Lessons I’ve Learned from the Modeling Industry

I have been a part of the modeling industry ever since I was 15 years old. In the beginning, I had no idea what I was really getting myself wrapped into. It seemed like a fun opportunity to try something new, and what teenage girl would really pass up the opportunity to model? Throughout my time with my agency, I believe that I have faced the lowest of my lows but I have also felt like I was on top of the world. There were parts about it that I loved and other parts that I absolutely despised. At the end of the day, I wouldn’t change the path that I chose but I also wish that certain things had gone differently. I’ve modeled in KC Fashion Week, for Gucci, done more wedding fashion shows than I can count and I truly learned a lot from my agency, designers and other models I’ve met along the way. I’ve grown as a person and made lifelong friendships with some of the people I’ve met. Here are some of my biggest takeaways. 

  1. 1. You will deal with rejection.

    This is quite possibly the biggest lesson I’ve learned. To actually get to the modeling part, you first need to get selected from the casting. There were often times that I would attend castings, show my portfolio and walk for the agents just to get told I wasn’t the right “look” that they had wanted. It was nothing personal — the designer had a vision and they wanted to make it happen. On the other hand, I have had designers tell me that I was the perfect fit. 

     You quickly get comfortable getting told “no” and you learn to pick yourself back up. I have been told “no” for reasons ranging from my height, to my nose, to my knee caps. However, you have to get up and keep trying and putting yourself out there because your next casting might be just the one for you!

  2. 2. Professionalism goes a long way.

    The amount of effort that goes into getting that one shot that you see on magazine covers takes hours of work and an entire team of people.
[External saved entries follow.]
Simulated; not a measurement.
{"formula": "YPt3", "space_group": "Pm-3m", "property": "an error bar on a formation energy", "method": {"name": "BEEF-vdW's ensemble, starting from the crystal as relaxed in r²SCAN", "program": "VASP 6.6.1", "settings": {"compare": "elements"}, "run_in": "BEEF-vdW", "as_run": ["Energies in BEEF-vdW, by VASP. Each spread is one standard deviation over its ensemble of functionals, with the structures and densities held.", "The crystal was relaxed again in BEEF-vdW, without spin, as its ground state had no moments, and its volume grew by 4.1%."], "by_quantity": ["formation energy: BEEF-vdW, with its ensemble's spread"], "in_general": "The crystal, its elements and competing phases are relaxed in BEEF-vdW, a trained functional with an ensemble of variants (Wellendorff et al., 2012). Of our 124 nonmagnetic compounds, 65% had a measured enthalpy within one spread. BEEF-vdW's formation enthalpies were 0.18 eV per atom too shallow for insulators, 0.12 for carbides, nitrides and borides, and about right for intermetallics. The spread misses errors that all variants share, as in NiO. VASP gives the energies, their parts, forces and stresses, and ASE makes the ensemble's members from the parts. Our own scripts step the structures to their minima, take differences between phases, and work out the members' spread and shares."}, "notes": ["Energies in BEEF-vdW, by VASP. Each spread is one standard deviation over its ensemble of functionals, with the structures and densities held.", "It wasn't set against any competing phase."], "values": {"formation_energy_in_BEEF-vdW_in_eV_per_atom": -1.008, "spread_of_the_formation_energy_over_BEEF-vdW's_ensemble_in_eV_per_atom": 0.108}, "structure": {"cell": {"a": 4.096}, "sites": [["Y", "1a", 0, 0, 0], ["Pt", "3c", 0, 0.5, 0.5]], "relaxed_in": "r²SCAN", "starting_structure": "a measured one from the Crystallography Open Database"}, "notes_on_the_results": {"notes": ["The crystal was relaxed again in BEEF-vdW, without spin, as its ground state had no moments, and its volume grew by 4.1%.", "Formation energy: −1.008 eV per atom, with a spread of 0.108, from hcp Y (space group P6_3/mmc) and fcc Pt (space group Fm-3m, ferromagnetic in BEEF-vdW, unlike the real metal)."], "on_the_method": {"uncertainty_of_the_calculation": {"formation energy": "0.11 eV per atom"}}}, "run_times": {"this_calculation": ["VASP, BEEF-vdW single point (4 atoms, 5×5×5 k-mesh, light settings): 9 s on 16 vCPUs (Intel Xeon).", "The learned potential PET-OMat, finite-difference Hessian to precondition DFT's relaxation, 2 runs (4 atoms): 9 to 10 s each on 4 vCPUs.", "VASP, BEEF-vdW relaxation, 2 runs (4 atoms): 75 s (250 k-points, 4 steps) and 87 s (1,458 k-points, 3 steps) on 16 vCPUs.", "VASP, BEEF-vdW single point with its error ensemble, 3 runs: from 28 s (1 atom, 19×19×19 k-mesh, spin-polarised) to 35 s (2 atoms, 2,250 k-points) on 16 vCPUs (Intel Xeon), summing to 92 s.", "Together these used 71 vCPU-minutes."]}}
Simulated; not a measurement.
{"formula": "La5Mg4In", "space_group": "P4/mmm", "property": "magnetic moments under pressure", "method": {"name": "r²SCAN, from cells of slightly less and more volume with the shape and atoms relaxed, at 0 K", "program": "dft", "known_error": "In our tests of r²SCAN on three strongly magnetic metals, the net moment's fall with pressure was within 12% of the measured one in two of them, but three times too small in YFe₂, and in 29 crystals whose d ln m/d ln V was 1 or more, another meta-GGA found no magnetic order in half, and typically differed by a factor of two in the rest."}, "caution": "The crystal's structure or ground state is in some doubt; see the notes after the results.", "values": {"log_moment_slope_with_log_volume": 4.89, "hydrostatic_bulk_modulus_GPa": 35.8}, "structure": {"cell": {"a": 3.982, "c": 19.841}, "sites": [["La", "1a", 0, 0, 0], ["La", "2g", 0, 0, 0.2019], ["La", "2g", 0, 0, 0.4024], ["Mg", "2h", 0.5, 0.5, 0.1008], ["Mg", "2h", 0.5, 0.5, 0.2996], ["In", "1d", 0.5, 0.5, 0.5]], "relaxed_in": "r²SCAN", "starting_structure": "a calculated one from the Alexandria database"}, "ground_state": {"method": "r²SCAN", "program": "dft", "energy_above_hull_meV_per_atom": 21, "magnetic_order": "ferrimagnetic", "kind_of_order_is_decided_in_this_method": false}, "notes_on_the_results": {"notes": ["With 2% less and more volume (steps of 0.02 in ln V), and the shape and atoms relaxed, in the same magnetic order, the pressure changes by +0.74 and −0.69 GPa, which is a bulk modulus of 35.8 GPa. Each 1% of volume changes a by 0.30% and c by 0.41%.", "The integral of the spin density's size, which is 0.07 μB per atom, changes by −12.05% when squeezed and by +7.52% when stretched, so d ln m/d ln V is 4.89. The net moment changes by +0.031 and −0.067 μB per formula unit.", "The remaining notes are on the crystal's structure and ground state.", "The magnetic order is undecided, since the lowest states are too close to rank with confidence. DFT often gives a metal weak moments that the real one lacks, so this one's may not be real."]}, "run_times": {"this_property": ["r²SCAN relaxation in a fixed cell, 5 runs (10 atoms, 324 k-points, spin-polarised): from 26 s (1 step) to 52 s (3 steps) on 16 vCPUs (AMD EPYC), summing to 3.6 min."]}}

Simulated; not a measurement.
{"formula": "Ti2MoNi", "space_group": "Fm-3m", "property": "relaxed structure and formation energy", "method": {"name": "r²SCAN", "program": "dft", "known_error": "On alloys and other crystals with few anions or none in our tests, it missed measured formation enthalpies by 0.05 eV per atom and volumes by 1.5% on average. Its competing phases and elements may have used any of our builds. Put on one zero, their energies agreed within 0.13 meV per atom in nine of ten, but about one magnetic run in fifty ended in another state."}, "notes": ["A learned potential took the relaxation's first steps, and DFT finished it. No distortion of lower symmetry was looked for, except any that an order of spins or orbitals brings, so the crystal may be unstable against one.", "The hull is built from a list of measured and predicted phases of these elements, in the same method. Most of those were relaxed by a learned potential and then loosely by DFT, which in a few left the potential's cell as it was.", "In our tests the cohesive energies of 22 transition metals missed by 0.4 eV per atom on average, and a compound carries its elements' errors in proportion.", "The states at the Fermi level are averaged over about 0.1 eV.", "The formation energy is relative to ω-Ti (lower in r²SCAN than its usual form), bcc Mo and ferromagnetic fcc Ni.", "Our list of phases has no other structure of this formula, so none was compared.", "The relaxed crystal is itself among the listed phases, one from the Materials Project."], "structure": {"cell": {"a": 6.126}, "sites": [["Ti", "8c", 0.25, 0.25, 0.25], ["Mo", "4a", 0, 0, 0], ["Ni", "4b", 0.5, 0.5, 0.5]], "relaxed_in": "r²SCAN", "before_relaxation": {"source": "a calculated one from the Open Quantum Materials Database", "space_group": "Fm-3m", "cell": {"a": 6.143}, "sites": [["Ti", "8c", 0.25, 0.25, 0.25], ["Mo", "4a", 0, 0, 0], ["Ni", "4b", 0.5, 0.5, 0.5]]}}, "values": {"formation_energy_eV_per_atom": -0.278, "energy_above_hull_meV_per_atom": 0, "cohesive_energy_eV_per_atom": 5.19, "band_gap_eV": 0.0, "states_at_fermi_level_per_eV_per_atom": 0.48, "unenhanced_sommerfeld_coefficient_mJ_per_K2_per_mol_of_atoms": 1.14, "density_g_per_cm3": 7.24, "volume_Å3_per_atom": 14.37, "magnetic_order": "none", "dimensions_of_bonding": 3, "is_polar": false, "nearest_neighbours_Å": {"Ti–Mo": 2.65, "Ti–Ni": 2.65}, "neighbours": {"Ti": "4 Ni at 2.65 Å, 4 Mo at 2.65 Å and 6 Ti at 3.06 Å", "Mo": "8 Ti at 2.65 Å and 6 Ni at 3.06 Å", "Ni": "8 Ti at 2.65 Å and 6 Mo at 3.06 Å"}, "lowest_mixture_of_other_formulas": [{"formula": "Ti2Mo2Ni", "space_group": "I4/mmm", "share_of_atoms": 0.625, "formation_energy_eV_per_atom": -0.261, "structure_is_by_analogy": true}, {"formula": "Ti2Ni", "space_group": "Fd-3m", "share_of_atoms": 0.375, "formation_energy_eV_per_atom": -0.28, "structure_is_from": "the Materials Project"}], "energy_above_that_mixture_meV_per_atom": -10}, "notes_on_the_results": {"notes": ["No lower state came from starting with parallel or opposed spins. The first, coarse run had moments, which died in the relaxation."]}, "run_times": {"relaxation_and_ground_state": ["The learned potential PET-OMat, first guess at the structure, which DFT may not use (4 atoms): 8 s on 4 vCPUs (AMD EPYC).", "r²SCAN single point (4 atoms, 6×6×6 k-mesh, spin-polarised): 7 s on 4 vCPUs (AMD EPYC).", "r²SCAN relaxation (4 atoms, 9×9×9 k-mesh, spin-polarised, 4 steps): 15 s on 4 vCPUs (Intel Xeon).", "r²SCAN relaxation, 2 runs (4 atoms, 4 steps): 11 s (9×9×9 k-mesh, spin-polarised) and 12 s (15×15×15 k-mesh) on 4 vCPUs (AMD EPYC).", "r²SCAN single point, 6 runs (light settings): from 5 s (4 atoms, 8×8×8 k-mesh) to 13 s (8 atoms, 256 k-points, spin-polarised) on 4 vCPUs (AMD EPYC), summing to 47 s.", "r²SCAN single point with band energies (4 atoms, 9×9×9 k-mesh, bands at 132 k-points): 7 s on 4 vCPUs (AMD EPYC).", "Together these used 7.1 vCPU-minutes."]}}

Let’s say that you’ve gone through the casting process and you landed the job. Great! Now you have to attend all the fittings to make sure that the clothing will fit you the way that the designer wants. The day of the actual shoot or show? Expect to be there for at least four hours. 

     Between hair, makeup, lighting, designers, other models, etc., you interact with so many people. I’ve gotten rehired for gigs and designers before simply for the fact that I was “reliable” and “easy to work with.” On the other hand, I’ve also watched girls be rude to the receptionist or an assistant and get kicked out almost immediately. Making sure you are polite and professional sets you apart from competition and makes people actually want to be around you!

  3. 3. You are more than just a number.

    Throughout my time as a model, I cannot count the number of times that I had to discuss my weight, hip size, height, etc. I had my measurements taken almost weekly and despite already being underweight, I was constantly told I needed to be smaller in order to get hired or if I ever wanted a chance in LA or New York. Because modeling was my job, I always had to make sure that I was ready for a shoot or a show at any time. My life consisted of counting calories in everything, including the gum I was chewing to the minutes I spent on a treadmill trying to burn fat. It was an unhealthy obsession and took me down some very dark roads. It took me a while to understand that the number on the scale did not impact what kind of a person I was or define my worth. 

I genuinely loved the experiences that I was lucky enough to have and the people that I met along the way. I wouldn’t trade it for the world since I truly believe that it helped shape me into the person that I am today. However, it’s important for people to realize that modeling is not all that it seems. At the end of the day, all those models are real people with the same struggles that we all face.